Following the success of the inaugural event in 2016, this year's Architecture Fringe festival has expanded to host over 50 events from July 1-23 in Edinburgh, Glasgow, Inverness, the Scottish Borders and Highlands. It encompasses a series of participatory events, exhibitions, installations, talks, tours, debates and parties.

Highlights include Taxi where a member of the public joins an architect and a taxi driver on a journey offering differing perspectives on a city's architecture. The result of trips in and around Edinburgh and Glasgow will be screened as part of a special exhibition throughout the festival.

New Typologies asks leading architects to "imagine our shared future infrastructure with visualisations on everything from public toilets to town halls."

In Edinburgh, Scotland's 2016 Venice Biennale representatives Lateral North will co-host a discussion on a live music venue for Leith with Leith Creative, and in the Highlands, Lesley Riddoch and fiddler Adam Sutherland will look at land reform and hutting in a series of events on Bothy Culture.

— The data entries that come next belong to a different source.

{"compound": "Sc₄SiS₂(001) slab", "space_group": "Cmcm, #63", "system": "terminated by half a layer of ScSi, with Sc beneath", "method": "DFT (r2SCAN)", "surface formation energy [J/m^2]": 1.31}
{"compound": "ordered Hg₀.₅Cd₀.₅Se(100) slab", "space_group": "Pmn2₁, #31", "system": "HgCdSe₂-terminated, with HgCdSe₂ beneath", "method": "r2SCAN+rVV10", "surface formation energy [J/m^2]": 0.35}
{"compound": "TiGeTe₆(20-1) slab", "space_group": "C2/m, #12", "system": "Te-terminated, with Te and Te beneath", "method": "r2SCAN+rVV10", "surface formation energy [J/m^2]": 0.19}
{"compound": "Sr₃Ru(CN)₃(10-10) slab", "space_group": "P6₃/m, #176", "system": "N-terminated, with Sr beneath", "method": "DFT (r2SCAN)", "surface formation energy [J/m^2]": 0.56}
{"compound": "Ag₃SbS₄(010) slab", "space_group": "Pmn2₁, #31", "system": "terminated by 2 S, with 2 Ag beneath", "method": "DFT (r2SCAN)", "surface formation energy [J/m^2]": 0.17}
{"compound": "ZrGeO4", "space_group": "I41/amd", "system": "(100) surface, ending in O over ZrGeO2", "method": "DFT (r2SCAN)", "surface formation energy [J/m^2]": 0.97}
{"compound": "NdPS", "space_group": "Pnma", "system": "(100) surface, ending in P over NdS", "method": "DFT (r2SCAN)", "surface formation energy [J/m^2]": 0.75}
{"compound": "BaMoOF4", "space_group": "Pbcm", "system": "(110) surface, ending in F over Ba", "method": "r2SCAN+U", "surface formation energy [J/m^2]": 0.42}
{"compound": "orthorhombic perovskite YInO₃(121) slab", "system": "O-terminated, with 2 O beneath", "method": "DFT (r2SCAN)", "surface formation energy [J/m^2]": 1.25}
{"compound": "Tl", "space_group": "Im-3m", "system": "(110) surface, ending in Tl over Tl", "method": "DFT (r2SCAN)", "surface formation energy [J/m^2]": 0.35, "measured": "Tl (phase not stated): mean surface energy = 0.562 J/m² (525 to 559 K)"}
{"compound": "Hf₂GaSb₃(100) slab", "space_group": "P-4m2, #115", "system": "terminated by half a layer of HfGaSb, with HfSb₂ beneath", "method": "DFT (r2SCAN)", "surface formation energy [J/m^2]": 1.25}
{"compound": "ZnWO4", "space_group": "P21/c", "system": "(11-1) surface, ending in 2 O over O", "method": "DFT (r2SCAN)", "surface formation energy [J/m^2]": 0.39}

The theme for the festival is The Infrastructure of Architecture: public life, perception and practice.

architecturefringe.com

THE GAELIC King, a historical fantasy action film set in Scotland – made by five brothers from two Scots families – is going on sale worldwide next month, on July 10.

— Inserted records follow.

Computed values

Compound; Space group; Case; Theory; Remark; Result
ilmenite-type zinc metagermanate; -; chromium substitutional on germanium (Cr_Ge), 1/8 substitution; DD-r²SCANH; doubtful: the run may have ended in a false, metastable or unconverged electronic or spin state; "computed widest gap near the Fermi level 3.831 eV; computed gap between filled and empty levels 0.000 eV"
Ag4Cu5; P3m1; Mg substituting for Ag (site 2 of 4), 6.25% Mg; r2SCAN; -; density of states within about 0.4 eV of the Fermi level 0.272 states/eV per atom
CrMoV₂ (110) surface; Fm3̄m; 8.4 Å thick; r2SCAN; -; "mean distance to the nearest neighbour 2.492 Å; distance between the film's outermost nuclei 6.376 Å; shortest distance between two atoms 2.469 Å"
hexagonal GaYO₃; P6₃cm; barium substitutional on yttrium (Ba_Y) (site 1 of 2), 1/6 substitution; LDA; -; "net spin moment of the cell 1 μB; largest spin moment on one atom 0.259 μB"
MnLiKCl₆; P312; -; EV93; doubtful; electron effective mass 6.75 electron masses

The 90-minute-long film, shot on location in Scotland, including scenes in their parents’ manse home in Stirlingshire, is now being released in DVD format in the UK and Ireland, United States, Japan, Italy and Middle East. It is the result of three years of effort by its makers – brothers Phil, Nathan and Matthew Todd and their cousins, brothers Tom and John Walkinshaw.

The five young men, aged between 22 and 28, formed Fellowship Film, a film production company, to get the micro budget project under way and they relied on crowd funding, friends and families plus sales’ advances. All those involved waived fees but will be paid when the film starts making a profit.

FellowshipFilm.com

A RARE Mackintosh watercolour is to be auctioned at Lyon & Turnbull in Edinburgh. Titled the Road Through the Rocks, and valued at £20,000 to £30,000, it will be sold on June 14 at their sale of Scottish Paintings.

Road Through the Rocks was included in the 1933 Memorial Exhibition dedicated to Charles and his wife, Margaret Macdonald Mackintosh, where nearly all the later watercolours were purchased by personal friends. It was later in the collection of Professor Thomas Haworth, a collector and promoter of Mackintosh’s work, who amassed the largest private collection of his work as well as publishing many works on Mackintosh.